A random variable following a binomial distribution over [tex]n[/tex] trials with success probability [tex]p[/tex] has PMF
[tex]f_X(x)=\dbinom nxp^x(1-p)^{n-x}[/tex]
Because it's a proper probability distribution, you know that the sum of all the probabilities over the distribution's support must be 1, i.e.
[tex]\displaystyle\sum_xf_X(x)=\sum_{x=0}^n\binom nxp^x(1-p)^{n-x}=1[/tex]
The mean is given by the expected value of the distribution,
[tex]\mathbb E(X)=\displaystyle\sum_xf_X(x)=\sum_{x=0}^nx\binom nxp^x(1-p)^{n-x}[/tex]
[tex]\mathbb E(X)=\displaystyle\sum_{x=1}^nx\frac{n!}{x!(n-x)!}p^x(1-p)^{n-x}[/tex]
[tex]\mathbb E(X)=\displaystyle\sum_{x=1}^n\frac{n!}{(x-1)!(n-x)!}p^x(1-p)^{n-x}[/tex]
[tex]\mathbb E(X)=\displaystyle np\sum_{x=1}^n\frac{(n-1)!}{(x-1)!((n-1)-(x-1))!}p^{x-1}(1-p)^{(n-1)-(x-1)}[/tex]

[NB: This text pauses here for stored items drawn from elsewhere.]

Computed values

Calculations on Mo (Im-3m) (+1.6% biaxial strain in the (111) plane) with EAM (force field) yield an energy relative to the unstrained cell of 10.63 meV/atom and a mean in-plane stress, positive in tension of 6.746 GPa.

With r²SCAN+D3(BJ), we obtain for AgKO2 (C2/c) (remark: without LO-TO splitting) a top optical phonon of 599 cm-1.

Calculations on Bi5Al3Ga2 (I-4m2) (on the lattice of Ga2Al3Sb5) with PET-OMat-S+D3(BJ) (machine-learned potential) (remark: without LO-TO splitting) yield a top optical phonon of 343 cm-1.

With BEEF-vdW, we obtain for SbAsO4 (I4_1/a) a hole mass (harmonic mean over directions) of 1.089 m_e.

Calculations on ScRbSe2 (R-3m) with HSE06 yield a calculated band gap of 2.36 eV.

With PBEsol, we obtain for Ba3Sb2 (P-3m1) an energy of formation of -1.05 eV/atom. In experiments on Ba3Sb2 (phase not stated), the formation enthalpy is -175 kcal/mol (298 K).

Calculations on Ta3W5 (Cmmm) with r2SCAN yield an electron-phonon coupling constant λ of 0.198 and an electrons' mean free path at 300 K of 21.80 nm.

With PBEsol, we obtain for Na2MgHgF6 (R3) a shear modulus (Hill average) of 20.68 GPa, a Young's modulus (Hill average) of 55.67 GPa, an elastic constant C11 of 95.85 GPa, an elastic constant C12 of 53.40 GPa and an elastic constant C13 of 45.50 GPa.

With HSE06, we obtain for Sn2PbSi (P-6m2) (-3% uniaxial strain along [0001]) a calculated band gap of 0.00 eV.

Calculations on RbKHgTe (I-4m2) with BEEF-vdW yield a volume of 41.2 Å³/atom.

With HSE06, we obtain for kesterite-type SnMnCu2S4 (on the lattice of Cu2MgSnS4) a largest spin moment on one atom of 4.373 μB. When unstrained SnMnCu2S4 (I-42m) is measured, the ordered moment is 4.28 μB (single crystal, for Mn, 2 K, single-crystal neutron diffraction).

With r²SCAN+D3(BJ), we obtain for Y2Ba3S6 (I4/mmm) a volume of 30.0 Å³/atom.

With SOGGA11, we obtain for InGa2NAs2 (Cm) a density of states within about 0.4 eV of the Fermi level of 0.108 states/eV per atom.

Calculations on InHCl (I4/mmm) with LDA yield an energy of formation of -0.64 eV/atom.

With r2SCAN, we obtain for CsLuO2 (P63/mmc) a lowest optical phonon at the zone centre (negative if imaginary) of 47.73 cm⁻¹.

With WC, we obtain for WZr2Si2 (P4/mbm) a calculated band gap of 0.00 eV.

With PET-OMAD-S (machine-learned potential), we obtain for Y2InSc2N5 (I4mm) (remark: without LO-TO splitting) a top optical phonon of 634 cm-1.

Calculations on Ga2Au2S3Se (C2) with r2SCAN yield an energy of formation of -0.47 eV/atom.

With GW (G0W0 from PBE), we obtain for Li2GeN2 (I4/mmm) a calculated smallest direct gap of 3.735 eV.

With HSE12s, we obtain for CdAu2SiTe4 (I-42m) a volume of 30.8 Å³/atom.

Calculations on Ruddlesden-Popper ZrBa2O4 (I4/mmm) (+2.25% shear strain between [110] and [001]) with PBEsol yield a lowest optical phonon at the zone centre (negative if imaginary) of 77.98 cm⁻¹.

Calculations on GaAuMg (F-43m) with MS2 yield an energy of formation of -0.40 eV/atom.

With r2SCAN, we obtain for Al4CuPdCa2 (Amm2) a volume of 19.6 Å³/atom.

With r2SCAN, we obtain for GeGa2O4 (Ama2) (-2% biaxial strain in the (010) plane) a static permittivity of 9.5.

Calculations on Pb3SnS2Se2 (Cmmm) (at 2 GPa) with PBEsol yield a volume of 25.7 Å³/atom.

Calculations on Si3C (P3m1) (at 6 GPa) with Tersoff (force field) yield a volume of 13.9 Å³/atom.

With AM05, we obtain for AlFeCr2 (Pmmm) a density of states within about 0.4 eV of the Fermi level of 1.136 states/eV per atom and a largest spin moment on one atom of 0.000 μB.

Calculations on ZrWIr6 (P4/mmm) (on the lattice of TaWIr6) with HSE06 yield a calculated band gap of 0.00 eV.

With LDA, we obtain for AgCs3Te (P6_3/m) (-1% uniaxial strain along [0001]) (remark: doubtful) a density of states within about 0.2 eV of the Fermi level of 0.348 states/eV per atom.

Calculations on TiHf2Se3S3 (P1) (at 4.5 GPa) with LDA yield a calculated band gap of 0.00 eV.

With EAM (force field), we obtain for TaPt (Cmcm) (+3% biaxial strain in the (010) plane) a volume of 17.6 Å³/atom.

With r²SCAN-L, we obtain for NiHfP (P-6m2) a density of states within about 0.2 eV of the Fermi level of 0.546 states/eV per atom and a mean Fermi velocity of 4.154 10⁵ m/s.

[tex]\mathbb E(X)=\displaystyle np\sum_{x=0}^n\frac{(n-1)!}{x!((n-1)-x)!}p^x(1-p)^{(n-1)-x}[/tex]
[tex]\mathbb E(X)=\displaystyle np\sum_{x=0}^n\binom{n-1}xp^x(1-p)^{(n-1)-x}[/tex]
[tex]\mathbb E(X)=\displaystyle np\sum_{x=0}^{n-1}\binom{n-1}xp^x(1-p)^{(n-1)-x}[/tex]
The remaining sum has a summand which is the PMF of yet another binomial distribution with [tex]n-1[/tex] trials and the same success probability, so the sum is 1 and you're left with
[tex]\mathbb E(x)=np=126\times0.27=34.02[/tex]
You can similarly derive the variance by computing [tex]\mathbb V(X)=\mathbb E(X^2)-\mathbb E(X)^2[/tex], but I'll leave that as an exercise for you. You would find that [tex]\mathbb V(X)=np(1-p)[/tex], so the variance here would be
[tex]\mathbb V(X)=125\times0.27\times0.73=24.8346[/tex]
The standard deviation is just the square root of the variance, which is
[tex]\sqrt{\mathbb V(X)}=\sqrt{24.3846}\approx4.9834[/tex]